Perhaps his highest-profile case while on the 10th Circuit – where Gorsuch has served for the past decade – was a 2013 concurrence supporting the right of for-profit, secular institutions (and individuals too, he argued) to oppose the Obama administration's mandate to provide contraceptives to their workers. Gorsuch affirmed his past ardent commitment to religious freedom against claims of government "intrusion."

In the so-called "Hobby Lobby" case, the judge concluded, "For some, religion provides an essential source of guidance both about what constitutes wrongful conduct and the degree to which those who assist others in committing wrongful conduct themselves bear moral culpability."

Gorsuch later supported the right of religious non-profits, like Catholic charities, to also challenge the contraceptive coverage mandate.

The Supreme Court later partially vindicated Gorsuch's views on both cases.

Sometimes, the judge's conservative bona fides collide, as in the case of a notorious Wyoming inmate.

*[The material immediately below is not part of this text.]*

DFT results

LAK with a full core hole on r²SCAN geometries gives an O atom (neighbours Zn at 1.82 Å (which has 3 O), Zn at 1.90 Å (4 O), In at 2.14 Å (5 O)) in amorphous InGaZnO4 of low density (5.53 g/cm³) (defect-free, quenched sample 2, 1 eV broadening, energy scale calibrated to ZnO's measured peak) (remark: such values missed their lab check; a learned potential made the glass) a photon energy at which the O K-edge absorption cross section first reaches 0.25 Mb of 531.41 eV, an O K-edge XAS centroid (528–548 eV) of 538.56 eV, an O K-edge NEXAFS peak position (1st of 3) of 532.9 eV, an O K-edge absorption peak energy (2nd of 3 peaks) of 536.6 eV and an O K-edge absorption peak energy (3rd of 3 peaks) of 543.4 eV.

Andrew Yellowbear, a Native American who murdered his daughter, wanted to use an existing sweat lodge in the prison facility as part of his religious tradition. Gorsuch wrote the majority opinion that under a federal law, the inmate deserved that right, striking down the state's discretionary correctional policy.

It was a setback for law-and-order advocates.

"While those convicted of crime in our society lawfully forfeit a great many civil liberties," he concluded, "Congress has instructed that the sincere exercise of religion should not be among them-- at least in the absence of a compelling reason. In this record we can find no reason like that."

In his questionnaire to lawmakers, the nominee said none of his own written opinions were ever reversed by the Supreme Court.

One of Gorsuch's off-the-bench remarks is generating some concern -- a 2005 opinion piece in "National Journal," written shortly before he donned the judicial robes.

"American liberals have become addicted to the courtroom," he wrote, "relying on judges and lawyers rather than elected leaders and the ballot box, as the primary means of effecting their social agenda on everything from gay marriage to assisted suicide to the use of vouchers for private-school education. This overweening addiction to the courtroom as the place to debate social policy is bad for the country and bad for the judiciary."

And Gorsuch's 2006 book, "The Future of Assisted Suicide and Euthanasia," has both worried and encouraged some fellow conservatives. His conclusion that the doctor-approved procedure was "essentially a right to consensual homicide" might be used by as a red flag by abortion rights activists and death penalty opponents as a parallel argument, even though Gorsuch made clear in the book it should not.